Playing Catch-up in the Schoolyard? Children and Young People's ‘Voice’ and Education Rights in the UK

Neville Harris*

* Professor of Law, School of Law, University of Manchester, Manchester M13 9PL. Email: neville.harris{at}manchester.ac.uk


   Abstract

This article aims to assess cross-UK progress in the recognition of the independent education rights of children and young people of school age. There is an increasing divergence between the separate education systems of England, Northern Ireland, Scotland, and Wales, which has become more pronounced after the devolution of power that began just over a decade ago and is accentuated by the sheer volume of legislative activity and policy developments in this field. Thus, an examination of these rights in the UK necessitates comparisons between these four jurisdictions, notwithstanding the many shared traditions in their approach to education and its governance. The article gives its principal focus to rights relating to participation in decision making and redress processes, including those concerning consultation, appeals, and complaints.
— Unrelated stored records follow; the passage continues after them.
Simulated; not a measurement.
{"formula": "Cs3U2O6(PO4)", "space_group": "C2/c", "property": "surface energy and band edges", "of": {"face": "(1 1 -1)", "terminations": ["half a plane of O, with Cs at 0.29 Å, Cs at 0.80 Å, O at 1.07 Å, CsU at 1.43 Å, O at 1.79 Å, Cs at 2.06 Å, Cs at 2.56 Å, 3 O at 2.88 Å and O at 3.17 Å beneath it as cut", "half a plane of O, with O at 0.27 Å, 2 O at 1.09 Å, O at 1.24 Å, O at 1.39 Å, CsU3O2P2 at 1.80 Å, O at 2.21 Å, O at 2.36 Å, 2 O at 2.52 Å, O at 3.34 Å, 3 O at 3.63 Å and Cs at 3.94 Å beneath it as cut"]}, "method": {"name": "r²SCAN on a slab", "program": "dft"}, "notes": ["The cut leaves half of one plane on each side, and a face that ends in a whole plane can have very different values.", "The cut breaks 19.1 Cs–O (3.00 to 3.72 Å) and 2.6 U–O (1.86 to 2.29 Å) bonds per nm², for the two new faces together.", "The slab's two sides differ, so its energy and stress are their means, and any pair of numbers is in the order of the terminations.", "The slab is bare and stoichiometric. A learned potential (PET-OMat) chose its cut.", "The values leave out spin–orbit coupling.", "The remaining notes are on the crystal's structure and ground state.", "Where empty 5f levels set the gap, that in r²SCAN can be far narrower than a hybrid functional's, and we haven't tested it against measurement.", "With spin–orbit coupling a gap in r²SCAN is usually too narrow, so it needn't be nearer the real one than the gap without."], "caution": "Some of these results are doubtful; see the notes after them.", "structure": {"cell": {"a": 13.662, "b": 8.174, "c": 12.469, "beta": 114.49}, "sites": [["Cs", "4a", 0, 0, 0], ["Cs", "8f", 0.2027, 0.2117, 0.3179], ["U", "4b", 0, 0.5, 0], ["U", "4c", 0.25, 0.25, 0], ["P", "4e", 0, 0.737, 0.25], ["O", "8f", 0.0422, 0.3683, 0.676], ["O", "8f", 0.0695, 0.3331, 0.4577], ["O", "8f", 0.0936, 0.1546, 0.8334], ["O", "8f", 0.1477, 0.3606, 0.0708], ["O", "8f", 0.2427, 0.057, 0.0735]], "relaxed_in": "r²SCAN", "starting_structure": "a calculated one from the Materials Project", "slab": {"atoms": 192, "thickness_A": 19.6, "surface_cell": {"a": 12.17, "b": 15.92, "gamma": 93.2}}}, "values": {"mean_surface_energy_J_per_m2": null, "ionisation_energy_eV": null, "electron_affinity_eV": null}, "ground_state": {"method": "r²SCAN", "program": "dft", "energy_above_hull_meV_per_atom": 0, "magnetic_order": "none"}, "notes_on_the_results": {"notes": ["As cut, the slab has an electric field inside, from a polar cut or from charge that passes between its sides, and it wasn't relaxed. Another termination of this face needn't have one. Such a field tilts a slab's levels, and makes its energy depend on its thickness. So its figures are unreliable, and none is given as a value."], "on_the_method": {"known_error": "None applies, since it gives no value."}}, "run_times": {"this_property": ["The learned potential PET-OMat, first guess at the structure, which DFT may not use (32 atoms): 11 s on 4 vCPUs (AMD EPYC).", "The learned potential PET-OMat, screening and relaxations of candidate slabs, 5 runs (at most 128 atoms): from 2.2 min (1 face) to 17 min (13 faces) on 16 vCPUs (Intel Xeon), summing to 36 min.", "r²SCAN single point, 30 runs: from 12 s (32 atoms, 3×3×3 k-mesh) to 6.8 min (96 atoms, 35 k-points, cell with vacuum) on 16 vCPUs (AMD EPYC), summing to 69 min.", "r²SCAN single point, 3 runs (32 atoms, 24 k-points): 29 to 46 s each on 4 vCPUs, summing to 1.8 min.", "r²SCAN single point, 2 runs (192 atoms, 20 k-points, cell with vacuum): 12 to 13 min each on 32 vCPUs (AMD EPYC).", "r²SCAN relaxation in a fixed cell, 4 runs (4 k-points, cell with vacuum): from 60 s (64 atoms, 7 steps) to 7.4 min (192 atoms, 7 steps) on 16 vCPUs (AMD EPYC), summing to 14 min.", "r²SCAN single point with band energies, 2 runs (bands at 14 k-points, cell with vacuum): 2.0 min (96 atoms, 6 k-points) and 9.3 min (192 atoms, 4 k-points) on 16 vCPUs (AMD EPYC).", "r²SCAN single point with band energies, 2 runs (32 atoms, bands at 1 k-point): 17 s (15 k-points) and 20 s (18 k-points) on 4 vCPUs (AMD EPYC).", "HSE06 single point with band energies (32 atoms, 18 k-points, bands at 5 k-points): 3.8 min on 32 vCPUs (AMD EPYC).", "HSE06 single point (64 atoms, 2 k-points, cell with vacuum): 13 min on 16 vCPUs (AMD EPYC).", "HSE06 single point, out of memory (128 atoms, 4 k-points, cell with vacuum): 23 s on 16 vCPUs (AMD EPYC).", "Together these used 54 vCPU-hours.", "These runs were for 8 cuts of its faces together."]}}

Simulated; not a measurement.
{"formula": "Cs2PuB2O7", "space_group": "C2/c", "property": "effective masses", "method": {"name": "r²SCAN without spin–orbit coupling or phonons, as the bare bands' conductivity masses, averaged over each edge's carriers at 300 K", "program": "The DFT code and BoltzTraP2 26.3.1"}, "notes": ["A carrier's mass is the harmonic mean over directions.", "The distance to the next band is the least at one k-point, among the states within 0.1 eV of the edge.", "A density-of-states mass is that of one band with both spins which would hold as many carriers.", "The moments are held in their order, which a real crystal may have lost at 300 K. Another order, even of nearly the same energy, can halve or double a heavy mass.", "Values are capped at 50 mₑ. A heavier mass is only rough, and the interpolation's noise can make it far too light.", "In reality an actinide's 5f bands are much changed by spin–orbit coupling and by correlation, which are left out, so the figures for any edge that is made of them are only a rough guide.", "Coordinates of k are in the reciprocal axes of the conventional cell.", "The remaining notes are on the crystal's structure and ground state.", "A partly filled 5f shell has several states in r²SCAN, and a calculation can end in one that is up to 0.1 eV per atom above the lowest, with another gap and another ranking of the magnetic orders.", "r²SCAN puts the filled 5f levels of plutonium too high and the empty ones too low, so the real gap may be much wider than r²SCAN's, as it was by 1.5 to 2 eV in our tests of three dioxides.", "With spin–orbit coupling a gap in r²SCAN is usually too narrow, so it needn't be nearer the real one than the gap without.", "r²SCAN can choose the wrong magnetic order, or give one to a crystal that really has none."], "caution": "Some of these results are doubtful; see the notes after them.", "values": {"electron_mass_mₑ": 21, "electron_masses_by_direction_mₑ": {"along [101]": 9.7, "along b": 26, "along [10−1]": "over 50"}, "electron_density_of_states_mass_mₑ": 9.7, "effective_density_of_conduction_states_at_300_K_per_cm3": 7.6e+20, "conduction_bottom_at": "Γ", "distance_to_the_next_conduction_band_of_its_spin_eV": 0.0, "distance_to_the_conduction_bottom_of_the_other_spin_eV": 0.45, "hole_mass_mₑ": 6.1, "hole_masses_by_direction_mₑ": {"along b": 3.7, "along [101]": 4.5, "along [10−1]": "over 50"}, "hole_density_of_states_mass_mₑ": 5.2, "effective_density_of_valence_states_at_300_K_per_cm3": 3e+20, "valence_top_at": "zone-boundary point k = (1, 0, 0)", "distance_to_the_next_valence_band_of_its_spin_eV": 0.0, "distance_to_the_valence_top_of_the_other_spin_eV": 0.44}, "structure": {"cell": {"a": 13.177, "b": 5.327, "c": 13.332, "beta": 117.17}, "sites": [["Cs", "8f", 0.1009, 0.2166, 0.6504], ["Pu", "4c", 0.25, 0.25, 0], ["B", "8f", 0.0866, 0.2567, 0.3533], ["O", "4e", 0, 0.1691, 0.25], ["O", "8f", 0.1192, 0.4998, 0.8671], ["O", "8f", 0.1321, 0.0782, 0.4354], ["O", "8f", 0.1888, 0.3149, 0.0934]], "relaxed_in": "r²SCAN", "starting_structure": "a guess, made by putting other elements into another crystal's structure, and relaxing or resizing it with learned potentials"}, "ground_state": {"method": "r²SCAN", "program": "dft", "energy_above_hull_meV_per_atom": 0, "magnetic_order": "ferromagnetic", "kind_of_order_is_decided_in_this_method": false}, "notes_on_the_results": {"notes": ["Electrons, whose edge lies at Γ: 9.74 mₑ along [101], 26.2 along b and 280 along [10−1], with a harmonic mean of 20.8. Their density-of-states mass, that of one band with both spins which would hold as many carriers as all their valleys do, is 9.75 mₑ. At the edge's own wavevector, the next band of its spin lies 0.10 eV higher. Among the states within 0.1 eV of the edge, that vertical distance falls to zero. The other spin's edge lies about 0.45 eV higher.", "The valence band comes within 0.02 eV of its top at Γ too.", "Holes, whose edge lies at the zone-boundary point k = (1, 0, 0): 3.68 mₑ along b, 4.52 along [101] and over 620 along [10−1], with a harmonic mean of 6.07. Their band comes within 0.02 eV of that edge at Γ, where the gap counts as direct. Their density-of-states mass, that of one band with both spins which would hold as many carriers as all their valleys do, is 5.20 mₑ. At the edge's own wavevector, the next band of its spin lies 0.12 eV lower. Among the states within 0.1 eV of the edge, that vertical distance falls to zero. The other spin's edge lies about 0.44 eV lower.", "The gap of these bands, 1.41 eV, is well under HSE06's, 2.98, so their edges may be other states than the real ones, or have other shapes.", "The remaining notes are on the crystal's structure and ground state.", "The ground state's moments on plutonium are the spins alone, without the orbital moments that spin–orbit coupling brings. The real moments on plutonium, and their order, may be quite different, or they may vanish.", "The magnetic order is undecided, since the lowest states are too close to rank with confidence.", "The gap depends on the order: in r²SCAN and on the same k-points, another state, with opposed spins and no net moment, has a gap that is 0.10 eV wider."], "on_the_method": {"known_error": "We have no test on magnets or on bands as narrow as its electrons' and holes', whose masses depend strongly on the functional, and whose real carriers often hop as small polarons."}}, "run_times": {"this_property": ["r²SCAN single point with band energies, 6 runs (24 atoms, 120 k-points, spin-polarised): from 83 s (bands at 1 k-point) to 4.5 min (bands at 320 k-points) on 16 vCPUs (Intel Xeon), summing to 17 min.", "BoltzTraP2, band interpolation and Boltzmann transport (24 atoms, 12 bands, 273 irreducible k-points): 7 s on 4 vCPUs (Intel Xeon).", "Together these used 4.4 vCPU-hours."]}}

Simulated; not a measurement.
{"formula": "YSnTe", "space_group": "P4/nmm", "property": "relaxed structure and formation energy", "method": {"name": "r²SCAN+rVV10", "program": "dft"}, "notes": ["A learned potential took the relaxation's first steps, and DFT finished it. No distortion of lower symmetry was looked for, except any that an order of spins or orbitals brings, so the crystal may be unstable against one.", "The values with spin–orbit coupling rest on a further run, with no atom moved. All the others leave it out.", "The hull is built from a list of measured and predicted phases of these elements, in the same method. Most of those were relaxed by a learned potential and then loosely by DFT, which in a few left the potential's cell as it was.", "In our tests the cohesive energies of 22 transition metals missed by 0.4 eV per atom on average, and a compound carries its elements' errors in proportion.", "The states at the Fermi level are averaged over about 0.1 eV.", "The formation energy is relative to hcp Y (ferromagnetic in r²SCAN+rVV10, unlike the real metal; the moments lower that metal by about 40 meV per Y atom), grey Sn and trigonal Te.", "Our list of phases has no other structure of this formula, so none was compared."], "values": {"formation_energy_eV_per_atom": -1.148, "energy_above_hull_meV_per_atom": 22, "cohesive_energy_eV_per_atom": 4.59, "band_gap_eV": 0.0, "states_at_fermi_level_per_eV_per_atom": 0.46, "unenhanced_sommerfeld_coefficient_mJ_per_K2_per_mol_of_atoms": 1.09, "density_g_per_cm3": 6.66, "volume_Å3_per_atom": 27.87, "magnetic_order": "none", "formation_energy_with_spin_orbit_eV_per_atom": -1.146, "band_gap_with_spin_orbit_eV": 0.0, "states_at_fermi_level_with_spin_orbit_per_eV_per_atom": 0.47, "dimensions_of_bonding": 3, "is_polar": false, "nearest_neighbours_Å": {"Sn–Sn": 2.96, "Y–Te": 3.11}, "neighbours": {"Y": "5 Te (4 at 3.11 and 1 at 3.26 Å) and 4 Sn at 3.38 Å", "Sn": "4 Sn at 2.96 Å and 4 Y at 3.38 Å", "Te": "5 Y (4 at 3.11 and 1 at 3.26 Å) [TeY₅ square pyramid]"}, "lowest_mixture_of_other_formulas": [{"formula": "Y2Te3", "space_group": "Fddd", "share_of_atoms": 0.556, "formation_energy_eV_per_atom": -1.685, "structure_is_from": "the Materials Project"}, {"formula": "YSn3", "space_group": "Cmcm", "share_of_atoms": 0.444, "formation_energy_eV_per_atom": -0.525, "structure_is_by_analogy": true}], "energy_above_that_mixture_meV_per_atom": 22}, "structure": {"origin_choice": 2, "cell": {"a": 4.193, "c": 9.513}, "sites": [["Y", "2c", 0.25, 0.25, 0.2792], ["Sn", "2a", 0.75, 0.25, 0], ["Te", "2c", 0.25, 0.25, 0.6222]], "relaxed_in": "r²SCAN+rVV10", "before_relaxation": {"source": "a calculated one from the Alexandria database", "space_group": "P4/nmm", "origin_choice": 2, "cell": {"a": 4.236, "c": 9.478}, "sites": [["Y", "2c", 0.25, 0.25, 0.2788], ["Sn", "2a", 0.75, 0.25, 0], ["Te", "2c", 0.25, 0.25, 0.6234]]}}, "notes_on_the_results": {"notes": ["Through its 5 Te, Y shares edges with 8 Y, and corners with 4 Y (Y–Te–Y 145°). That count leaves out Sn.", "The relaxed crystal is itself among the listed phases, one from Alexandria.", "No lower state came from starting with parallel or opposed spins."], "on_the_method": {"known_error": "On compounds with a large volume per atom in our tests, it missed measured formation enthalpies by 0.06 eV per atom and volumes by 1.7% on average. Its competing phases and elements may have used any of our builds. Put on one zero, their energies agreed within 0.13 meV per atom in nine of ten, but about one magnetic run in fifty ended in another state."}}, "run_times": {"relaxation_and_ground_state": ["The learned potential PET-MAD, first guess at the structure, which DFT may not use (6 atoms): 11 s on 4 vCPUs (AMD EPYC).", "r²SCAN+rVV10 single point, 10 runs: from 7 s (6 atoms, 196 k-points, light settings) to 20 s (12 atoms, 98 k-points, spin-polarised, light settings) on 4 vCPUs (AMD EPYC), summing to 1.8 min.", "r²SCAN+rVV10 single point, 2 runs (12 atoms, spin-polarised, light settings): 8 s (100 k-points) and 12 s (108 k-points) on 16 vCPUs (AMD EPYC).", "r²SCAN+rVV10 relaxation (6 atoms, 256 k-points, 6 steps): 16 s on 4 vCPUs (AMD EPYC).", "r²SCAN+rVV10 single point with band energies (6 atoms, 256 k-points, bands at 144 k-points): 7 s on 16 vCPUs (AMD EPYC).", "r²SCAN+rVV10 single point with density of states (6 atoms, 147 k-points, 1,176-point k-mesh for the density of states): 10 s on 4 vCPUs (AMD EPYC).", "r²SCAN+rVV10+SOC single point with density of states (6 atoms, 147 k-points, 1,176-point k-mesh for the density of states): 23 s on 16 vCPUs (AMD EPYC).", "Together these used 23 vCPU-minutes."]}}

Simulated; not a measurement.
{"formula": "Ag6CuF8", "space_group": "C2/m", "property": "electric field gradients and quadrupole couplings", "method": {"name": "r²SCAN+U (U = 3 eV on Cu)", "program": "dft", "known_error": "In our tests on 74 crystals, none a known magnet or with a U, 83 quadrupole couplings lay typically 10% from the measured ones, but small ones can be far off, and in four salts with nearly degenerate d orbitals Fe's Mössbauer splittings were mostly 1.6 to 3 times too large."}, "notes": ["The gradients are for atoms at rest. Vzz is the tensor's principal value of largest size. A coupling is the size of eQVzz/h, for the isotope's tabulated quadrupole moment Q (Stone, IAEA, INDC(NDS)-0833, 2021). A site's number counts its element's sites in the structure's order.", "The gradients are those of the magnetic state, whose order, uneven filling of the orbitals or slight distortion can give a site a gradient or an asymmetry that the structure's symmetry forbids. Where it makes a site's atoms differ, the largest is given. An NQR line leaves out the hyperfine field of that order, which would split it.", "The remaining notes are on the crystal's structure and ground state.", "In our tests on five chlorides and bromides, the gap in r²SCAN with a U was up to 1.5 eV too narrow. We have tested no fluoride, whose gap may be several eV too narrow.", "r²SCAN+U can choose the wrong magnetic order, or give one to a crystal that really has none.", "Where Cu is beyond divalent, the gap and the moments can be false: r²SCAN with a U gave both to LaCuO₃, whose films are paramagnetic metals (Wang et al., arXiv:2504.07369, 2025).", "With a U, an order of the d orbitals can distort a crystal far more than it really does."], "caution": "Some of these results are doubtful; see the notes after them.", "values": {"sites": {"Ag1": {"Vzz_1e21_V_per_m2": 5.11, "asymmetry": 0.83}, "Ag2": {"Vzz_1e21_V_per_m2": 7.36, "asymmetry": 0.55}, "Cu": {"Vzz_1e21_V_per_m2": -22.5, "asymmetry": 0.05, "Vzz_axis": "at 89° to its shortest bond (to F)", "isotope": "63Cu", "quadrupole_coupling_size_MHz": 120, "highest_NQR_line_MHz": 59.9}, "F1": {"Vzz_1e21_V_per_m2": -1.79, "asymmetry": 0.79}, "F2": {"Vzz_1e21_V_per_m2": -3.56, "asymmetry": 0.27}, "F3": {"Vzz_1e21_V_per_m2": 7.26, "asymmetry": 0.38}}}, "structure": {"cell": {"a": 7.226, "b": 11.737, "c": 5.036, "beta": 93.43}, "sites": [["Ag", "4i", 0.4029, 0, 0.2508], ["Ag", "8j", 0.205, 0.1968, 0.7396], ["Cu", "2a", 0, 0, 0], ["F", "4h", 0, 0.3254, 0.5], ["F", "4i", 0.2681, 0, 0.7772], ["F", "8j", 0.121, 0.1188, 0.2112]], "relaxed_in": "r²SCAN+U (U = 3 eV on Cu)", "starting_structure": "a calculated one from the Alexandria database"}, "ground_state": {"method": "r²SCAN+U", "program": "dft", "energy_above_hull_meV_per_atom": 46, "magnetic_order": "ferromagnetic", "kind_of_order_is_decided_in_this_method": false}, "notes_on_the_results": {"notes": ["By Löwdin's projections, Cu's d orbitals hold 9.19 electrons, and dxy + dx²−y² − (dxz + dyz)/2 − dz² is −0.75, with z along the axis of Vzz. These counts move charge from anions to cations, so they compare only between sites with like neighbours, and to about 0.03 electron. A positive imbalance makes Vzz more positive, but uneven p orbitals, which aren't counted, often outweigh it.", "Where the asymmetry is near 1, Vzz's sign and axis say little.", "The remaining notes are on the crystal's structure and ground state.", "The crystal's relaxation began in space group P-31m with 15 atoms in the primitive cell, and didn't keep that symmetry.", "The magnetic order is undecided, since the lowest states are too close to rank with confidence.", "The electrons with a U may settle in several states, and this is the lowest that a search found in this cell."]}, "run_times": {"this_property": ["r²SCAN+U single point with electric field gradients (15 atoms, 200 k-points, spin-polarised): 27 s on 16 vCPUs (AMD EPYC).", "r²SCAN+U single point (15 atoms, 200 k-points, spin-polarised): 42 s on 16 vCPUs (AMD EPYC).", "Together these used 18 vCPU-minutes."]}}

Analysing recent developments across a range of key aspects of education, including the curriculum, discipline, and special and additional support needs, the author finds not only a reasonable degree of overall progress in the realization of children and young people's autonomy interests in the field of education, from a rather low point particularly compared with child law more generally, but also a degree of disparity across the UK and a continuing cynicism about the true level of empowerment of children and young people in relation to decisions concerning their education.